| YOUR GOAL |
Give the total number of lines in the data below that include "experiment", and nothing else.

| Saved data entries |
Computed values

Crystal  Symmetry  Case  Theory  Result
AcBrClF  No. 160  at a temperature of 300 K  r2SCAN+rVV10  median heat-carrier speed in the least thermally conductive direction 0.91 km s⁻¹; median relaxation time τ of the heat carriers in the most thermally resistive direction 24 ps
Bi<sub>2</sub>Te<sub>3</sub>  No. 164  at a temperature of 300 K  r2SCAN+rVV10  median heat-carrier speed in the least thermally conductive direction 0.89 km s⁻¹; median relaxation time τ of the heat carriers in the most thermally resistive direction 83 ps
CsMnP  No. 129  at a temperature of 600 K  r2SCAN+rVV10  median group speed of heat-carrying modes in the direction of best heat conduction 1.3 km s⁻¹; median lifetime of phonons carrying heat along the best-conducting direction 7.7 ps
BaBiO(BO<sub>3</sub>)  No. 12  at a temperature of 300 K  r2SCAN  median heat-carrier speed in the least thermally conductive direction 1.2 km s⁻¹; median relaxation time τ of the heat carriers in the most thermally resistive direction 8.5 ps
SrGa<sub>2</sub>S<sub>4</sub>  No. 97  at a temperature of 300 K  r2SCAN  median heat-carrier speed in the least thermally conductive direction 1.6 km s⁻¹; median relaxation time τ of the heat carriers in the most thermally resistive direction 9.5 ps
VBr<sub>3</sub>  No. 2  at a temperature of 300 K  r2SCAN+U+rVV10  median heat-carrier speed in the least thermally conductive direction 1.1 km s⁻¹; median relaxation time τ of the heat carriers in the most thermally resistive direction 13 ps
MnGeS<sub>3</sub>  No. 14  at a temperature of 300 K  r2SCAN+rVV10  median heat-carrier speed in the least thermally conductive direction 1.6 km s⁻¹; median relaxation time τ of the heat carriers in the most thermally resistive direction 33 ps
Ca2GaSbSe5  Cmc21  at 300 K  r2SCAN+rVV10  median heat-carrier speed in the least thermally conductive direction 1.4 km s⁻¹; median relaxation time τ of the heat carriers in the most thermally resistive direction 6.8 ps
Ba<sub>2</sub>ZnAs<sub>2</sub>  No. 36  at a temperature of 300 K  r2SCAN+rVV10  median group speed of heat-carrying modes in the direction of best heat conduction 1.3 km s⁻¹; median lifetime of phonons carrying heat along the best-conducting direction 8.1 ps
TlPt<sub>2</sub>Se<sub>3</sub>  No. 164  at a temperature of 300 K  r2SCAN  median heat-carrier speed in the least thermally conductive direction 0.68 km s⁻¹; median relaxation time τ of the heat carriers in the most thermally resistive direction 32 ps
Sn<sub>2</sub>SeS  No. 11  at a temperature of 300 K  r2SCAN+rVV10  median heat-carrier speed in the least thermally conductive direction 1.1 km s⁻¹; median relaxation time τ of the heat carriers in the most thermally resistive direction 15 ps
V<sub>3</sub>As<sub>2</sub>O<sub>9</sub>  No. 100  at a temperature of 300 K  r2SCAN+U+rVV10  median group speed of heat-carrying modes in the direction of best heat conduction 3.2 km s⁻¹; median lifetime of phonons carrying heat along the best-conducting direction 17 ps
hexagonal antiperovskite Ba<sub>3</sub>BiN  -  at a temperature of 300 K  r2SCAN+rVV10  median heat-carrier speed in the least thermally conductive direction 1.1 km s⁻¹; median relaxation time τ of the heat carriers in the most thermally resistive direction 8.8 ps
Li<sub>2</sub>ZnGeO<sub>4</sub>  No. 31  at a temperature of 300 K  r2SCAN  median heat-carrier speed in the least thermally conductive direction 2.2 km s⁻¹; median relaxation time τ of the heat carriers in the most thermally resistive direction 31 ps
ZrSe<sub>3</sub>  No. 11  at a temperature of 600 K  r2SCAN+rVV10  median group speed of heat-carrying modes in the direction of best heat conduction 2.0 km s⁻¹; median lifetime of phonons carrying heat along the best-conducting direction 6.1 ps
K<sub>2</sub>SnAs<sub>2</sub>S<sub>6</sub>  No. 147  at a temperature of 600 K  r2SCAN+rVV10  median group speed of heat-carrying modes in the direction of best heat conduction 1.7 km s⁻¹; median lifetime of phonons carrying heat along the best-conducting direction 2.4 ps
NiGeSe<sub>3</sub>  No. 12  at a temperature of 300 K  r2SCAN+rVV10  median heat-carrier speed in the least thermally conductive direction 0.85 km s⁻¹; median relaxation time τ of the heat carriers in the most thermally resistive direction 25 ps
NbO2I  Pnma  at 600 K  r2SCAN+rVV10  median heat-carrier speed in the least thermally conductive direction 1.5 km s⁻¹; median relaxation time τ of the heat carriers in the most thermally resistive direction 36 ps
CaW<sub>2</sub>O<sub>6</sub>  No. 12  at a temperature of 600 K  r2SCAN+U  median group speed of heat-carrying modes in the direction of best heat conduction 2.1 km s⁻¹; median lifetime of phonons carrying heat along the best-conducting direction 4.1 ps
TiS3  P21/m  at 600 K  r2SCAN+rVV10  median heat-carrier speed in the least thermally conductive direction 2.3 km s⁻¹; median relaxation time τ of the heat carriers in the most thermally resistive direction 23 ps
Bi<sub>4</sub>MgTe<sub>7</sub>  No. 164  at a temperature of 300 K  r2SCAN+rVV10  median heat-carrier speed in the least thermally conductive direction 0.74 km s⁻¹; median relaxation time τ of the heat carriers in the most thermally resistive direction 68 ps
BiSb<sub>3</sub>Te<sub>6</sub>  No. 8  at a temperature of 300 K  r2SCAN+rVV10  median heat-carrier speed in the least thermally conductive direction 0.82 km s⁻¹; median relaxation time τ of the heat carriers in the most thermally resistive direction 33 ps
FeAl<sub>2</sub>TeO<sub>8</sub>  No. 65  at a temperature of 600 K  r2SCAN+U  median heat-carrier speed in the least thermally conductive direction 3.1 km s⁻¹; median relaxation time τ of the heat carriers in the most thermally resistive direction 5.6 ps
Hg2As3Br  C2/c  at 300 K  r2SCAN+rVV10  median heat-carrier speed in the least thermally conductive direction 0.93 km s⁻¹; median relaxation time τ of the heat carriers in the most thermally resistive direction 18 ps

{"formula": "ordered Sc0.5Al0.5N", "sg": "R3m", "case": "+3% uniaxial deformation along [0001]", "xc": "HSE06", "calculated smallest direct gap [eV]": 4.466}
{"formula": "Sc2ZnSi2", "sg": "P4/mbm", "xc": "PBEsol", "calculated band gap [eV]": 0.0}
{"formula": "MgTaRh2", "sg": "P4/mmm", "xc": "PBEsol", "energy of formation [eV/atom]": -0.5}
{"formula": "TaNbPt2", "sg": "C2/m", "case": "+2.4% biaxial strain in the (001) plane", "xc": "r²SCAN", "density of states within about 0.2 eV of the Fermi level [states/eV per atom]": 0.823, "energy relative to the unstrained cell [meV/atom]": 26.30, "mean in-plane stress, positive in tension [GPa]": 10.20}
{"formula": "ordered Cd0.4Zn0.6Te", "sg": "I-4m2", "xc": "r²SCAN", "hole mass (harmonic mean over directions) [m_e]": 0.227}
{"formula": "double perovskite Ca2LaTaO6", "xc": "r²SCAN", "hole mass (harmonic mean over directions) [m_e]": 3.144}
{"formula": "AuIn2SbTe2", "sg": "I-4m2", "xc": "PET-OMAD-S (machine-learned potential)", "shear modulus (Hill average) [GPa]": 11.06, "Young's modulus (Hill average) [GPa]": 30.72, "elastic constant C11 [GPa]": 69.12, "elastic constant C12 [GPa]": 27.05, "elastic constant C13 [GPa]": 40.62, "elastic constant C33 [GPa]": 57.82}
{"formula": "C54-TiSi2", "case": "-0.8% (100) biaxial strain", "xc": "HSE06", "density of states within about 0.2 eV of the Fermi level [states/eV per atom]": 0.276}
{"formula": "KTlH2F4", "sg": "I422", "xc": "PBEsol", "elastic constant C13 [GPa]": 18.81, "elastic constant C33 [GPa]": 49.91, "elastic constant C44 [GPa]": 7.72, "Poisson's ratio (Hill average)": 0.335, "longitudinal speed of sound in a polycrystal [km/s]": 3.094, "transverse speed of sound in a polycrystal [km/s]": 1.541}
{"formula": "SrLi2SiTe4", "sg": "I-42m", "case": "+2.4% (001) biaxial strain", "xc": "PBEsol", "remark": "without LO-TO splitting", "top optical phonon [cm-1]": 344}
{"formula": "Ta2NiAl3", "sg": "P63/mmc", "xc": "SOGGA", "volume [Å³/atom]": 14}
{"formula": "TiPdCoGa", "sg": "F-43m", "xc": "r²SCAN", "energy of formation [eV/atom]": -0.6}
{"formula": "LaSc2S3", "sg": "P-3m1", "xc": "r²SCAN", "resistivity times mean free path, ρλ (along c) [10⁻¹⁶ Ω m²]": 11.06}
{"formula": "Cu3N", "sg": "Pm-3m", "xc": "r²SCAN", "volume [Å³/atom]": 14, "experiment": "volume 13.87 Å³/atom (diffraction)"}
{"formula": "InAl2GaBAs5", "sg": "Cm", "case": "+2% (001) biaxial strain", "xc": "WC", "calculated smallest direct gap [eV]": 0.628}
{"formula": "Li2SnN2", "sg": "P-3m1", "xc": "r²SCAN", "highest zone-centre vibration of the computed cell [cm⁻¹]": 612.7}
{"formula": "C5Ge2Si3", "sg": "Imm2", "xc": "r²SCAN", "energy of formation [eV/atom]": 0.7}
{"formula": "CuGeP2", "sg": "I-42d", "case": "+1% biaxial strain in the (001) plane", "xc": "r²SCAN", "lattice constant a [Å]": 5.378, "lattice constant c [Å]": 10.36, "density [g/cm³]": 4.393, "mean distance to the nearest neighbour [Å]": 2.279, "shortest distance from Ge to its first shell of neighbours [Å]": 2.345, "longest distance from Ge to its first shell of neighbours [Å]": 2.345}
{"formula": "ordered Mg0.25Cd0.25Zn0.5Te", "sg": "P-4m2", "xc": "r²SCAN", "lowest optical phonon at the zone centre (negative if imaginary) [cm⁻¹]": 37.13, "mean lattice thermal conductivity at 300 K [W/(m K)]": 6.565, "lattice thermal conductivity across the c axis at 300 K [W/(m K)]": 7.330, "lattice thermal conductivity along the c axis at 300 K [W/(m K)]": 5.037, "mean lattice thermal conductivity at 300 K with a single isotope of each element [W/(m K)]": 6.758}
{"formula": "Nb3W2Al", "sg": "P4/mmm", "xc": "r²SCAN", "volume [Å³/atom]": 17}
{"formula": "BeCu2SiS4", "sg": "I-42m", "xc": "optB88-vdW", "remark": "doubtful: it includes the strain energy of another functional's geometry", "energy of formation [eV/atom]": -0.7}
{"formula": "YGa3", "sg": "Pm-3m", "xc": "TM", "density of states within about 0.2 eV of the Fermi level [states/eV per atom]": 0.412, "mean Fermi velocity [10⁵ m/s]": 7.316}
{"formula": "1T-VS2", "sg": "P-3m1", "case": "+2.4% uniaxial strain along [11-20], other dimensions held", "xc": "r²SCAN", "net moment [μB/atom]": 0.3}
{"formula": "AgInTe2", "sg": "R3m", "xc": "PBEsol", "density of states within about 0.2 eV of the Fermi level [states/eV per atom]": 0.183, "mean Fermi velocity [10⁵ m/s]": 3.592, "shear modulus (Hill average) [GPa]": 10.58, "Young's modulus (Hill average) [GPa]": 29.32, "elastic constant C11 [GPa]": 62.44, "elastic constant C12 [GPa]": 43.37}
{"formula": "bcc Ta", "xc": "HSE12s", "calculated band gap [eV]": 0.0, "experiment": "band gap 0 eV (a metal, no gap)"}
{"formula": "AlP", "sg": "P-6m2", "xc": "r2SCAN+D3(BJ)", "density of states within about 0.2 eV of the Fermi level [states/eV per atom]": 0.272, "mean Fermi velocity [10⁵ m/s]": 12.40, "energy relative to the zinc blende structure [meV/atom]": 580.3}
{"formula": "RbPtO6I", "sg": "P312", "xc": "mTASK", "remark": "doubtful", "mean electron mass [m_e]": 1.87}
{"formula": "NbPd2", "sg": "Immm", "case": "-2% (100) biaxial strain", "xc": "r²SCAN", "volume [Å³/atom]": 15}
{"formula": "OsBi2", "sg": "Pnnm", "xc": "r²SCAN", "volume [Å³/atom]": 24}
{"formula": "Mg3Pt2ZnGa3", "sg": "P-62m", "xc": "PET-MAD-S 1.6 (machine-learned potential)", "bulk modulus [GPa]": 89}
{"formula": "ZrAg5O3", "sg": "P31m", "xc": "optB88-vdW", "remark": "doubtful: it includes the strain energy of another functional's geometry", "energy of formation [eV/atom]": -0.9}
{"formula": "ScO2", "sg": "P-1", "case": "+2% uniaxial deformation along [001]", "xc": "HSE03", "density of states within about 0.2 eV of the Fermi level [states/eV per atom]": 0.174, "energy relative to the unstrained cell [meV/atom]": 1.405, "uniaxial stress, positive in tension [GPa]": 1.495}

---

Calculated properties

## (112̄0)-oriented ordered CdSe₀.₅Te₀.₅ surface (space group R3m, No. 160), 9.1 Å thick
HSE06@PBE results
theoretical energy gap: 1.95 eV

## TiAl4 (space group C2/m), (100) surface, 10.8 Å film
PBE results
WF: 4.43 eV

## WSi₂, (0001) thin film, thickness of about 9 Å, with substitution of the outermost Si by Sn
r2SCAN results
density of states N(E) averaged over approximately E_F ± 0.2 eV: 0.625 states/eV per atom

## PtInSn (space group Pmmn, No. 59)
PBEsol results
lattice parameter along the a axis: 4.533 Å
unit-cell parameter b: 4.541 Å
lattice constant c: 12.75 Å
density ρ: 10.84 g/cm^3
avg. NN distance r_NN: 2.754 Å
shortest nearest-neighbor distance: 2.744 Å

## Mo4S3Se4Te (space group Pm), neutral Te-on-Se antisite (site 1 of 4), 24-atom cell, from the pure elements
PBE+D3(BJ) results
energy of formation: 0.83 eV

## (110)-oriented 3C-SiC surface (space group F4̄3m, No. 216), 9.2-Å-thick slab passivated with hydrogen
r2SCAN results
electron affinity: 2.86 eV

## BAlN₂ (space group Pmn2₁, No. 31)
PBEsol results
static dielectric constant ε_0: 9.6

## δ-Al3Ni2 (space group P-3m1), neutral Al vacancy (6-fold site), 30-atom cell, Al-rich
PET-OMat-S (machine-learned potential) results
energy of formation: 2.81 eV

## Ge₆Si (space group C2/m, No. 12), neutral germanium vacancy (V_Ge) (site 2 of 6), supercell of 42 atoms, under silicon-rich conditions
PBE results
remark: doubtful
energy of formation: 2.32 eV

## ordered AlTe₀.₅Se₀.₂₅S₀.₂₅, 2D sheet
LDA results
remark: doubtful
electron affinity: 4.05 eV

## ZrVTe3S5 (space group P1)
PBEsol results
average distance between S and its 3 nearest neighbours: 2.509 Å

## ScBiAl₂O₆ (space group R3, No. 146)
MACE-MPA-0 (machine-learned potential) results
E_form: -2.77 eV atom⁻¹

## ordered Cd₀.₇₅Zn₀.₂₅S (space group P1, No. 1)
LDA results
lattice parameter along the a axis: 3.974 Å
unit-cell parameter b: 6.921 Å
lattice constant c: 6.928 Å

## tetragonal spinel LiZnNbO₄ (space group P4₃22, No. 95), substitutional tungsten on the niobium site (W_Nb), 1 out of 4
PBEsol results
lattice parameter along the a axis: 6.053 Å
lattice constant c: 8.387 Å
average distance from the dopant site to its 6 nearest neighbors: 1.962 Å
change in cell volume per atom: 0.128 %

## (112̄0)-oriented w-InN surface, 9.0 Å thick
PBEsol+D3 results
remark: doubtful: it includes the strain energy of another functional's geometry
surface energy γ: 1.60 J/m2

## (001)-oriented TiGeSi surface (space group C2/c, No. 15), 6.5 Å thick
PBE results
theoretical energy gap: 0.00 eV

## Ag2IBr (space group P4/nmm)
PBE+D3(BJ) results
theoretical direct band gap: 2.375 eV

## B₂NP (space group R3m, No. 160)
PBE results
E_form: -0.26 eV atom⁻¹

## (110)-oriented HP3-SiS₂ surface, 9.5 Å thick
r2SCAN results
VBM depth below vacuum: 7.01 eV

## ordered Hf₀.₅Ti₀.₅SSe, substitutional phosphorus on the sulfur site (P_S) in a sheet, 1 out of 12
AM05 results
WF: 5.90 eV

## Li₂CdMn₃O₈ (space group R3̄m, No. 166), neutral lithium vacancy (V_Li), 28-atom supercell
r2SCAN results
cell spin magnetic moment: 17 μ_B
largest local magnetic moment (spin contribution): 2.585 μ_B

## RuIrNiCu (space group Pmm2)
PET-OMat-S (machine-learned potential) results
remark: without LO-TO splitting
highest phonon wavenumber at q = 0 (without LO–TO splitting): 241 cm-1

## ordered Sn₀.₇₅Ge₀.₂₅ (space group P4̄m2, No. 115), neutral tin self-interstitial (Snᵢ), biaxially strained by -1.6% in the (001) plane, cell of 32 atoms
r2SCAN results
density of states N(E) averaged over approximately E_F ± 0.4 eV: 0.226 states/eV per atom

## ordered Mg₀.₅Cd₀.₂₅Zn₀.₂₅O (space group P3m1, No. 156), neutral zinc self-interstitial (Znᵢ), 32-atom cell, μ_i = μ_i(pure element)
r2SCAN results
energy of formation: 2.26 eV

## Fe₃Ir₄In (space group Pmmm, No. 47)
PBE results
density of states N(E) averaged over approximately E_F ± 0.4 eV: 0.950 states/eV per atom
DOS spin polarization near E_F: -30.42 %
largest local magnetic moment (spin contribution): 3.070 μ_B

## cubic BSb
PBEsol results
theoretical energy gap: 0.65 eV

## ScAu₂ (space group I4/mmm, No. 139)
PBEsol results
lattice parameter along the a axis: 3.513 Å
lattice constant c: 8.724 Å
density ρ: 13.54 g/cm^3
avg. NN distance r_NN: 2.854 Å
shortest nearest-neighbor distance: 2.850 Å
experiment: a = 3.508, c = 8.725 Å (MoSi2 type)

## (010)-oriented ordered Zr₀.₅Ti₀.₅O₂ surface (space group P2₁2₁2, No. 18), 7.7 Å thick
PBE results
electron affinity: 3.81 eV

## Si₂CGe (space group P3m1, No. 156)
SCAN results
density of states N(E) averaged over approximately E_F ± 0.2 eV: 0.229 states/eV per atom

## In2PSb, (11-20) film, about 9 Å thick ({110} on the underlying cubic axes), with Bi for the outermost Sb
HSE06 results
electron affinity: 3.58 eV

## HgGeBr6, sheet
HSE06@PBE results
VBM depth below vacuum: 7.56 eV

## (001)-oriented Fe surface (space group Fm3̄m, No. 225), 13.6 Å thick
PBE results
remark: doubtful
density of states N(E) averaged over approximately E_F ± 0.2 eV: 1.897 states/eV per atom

| EXERCISE OUTPUT |
3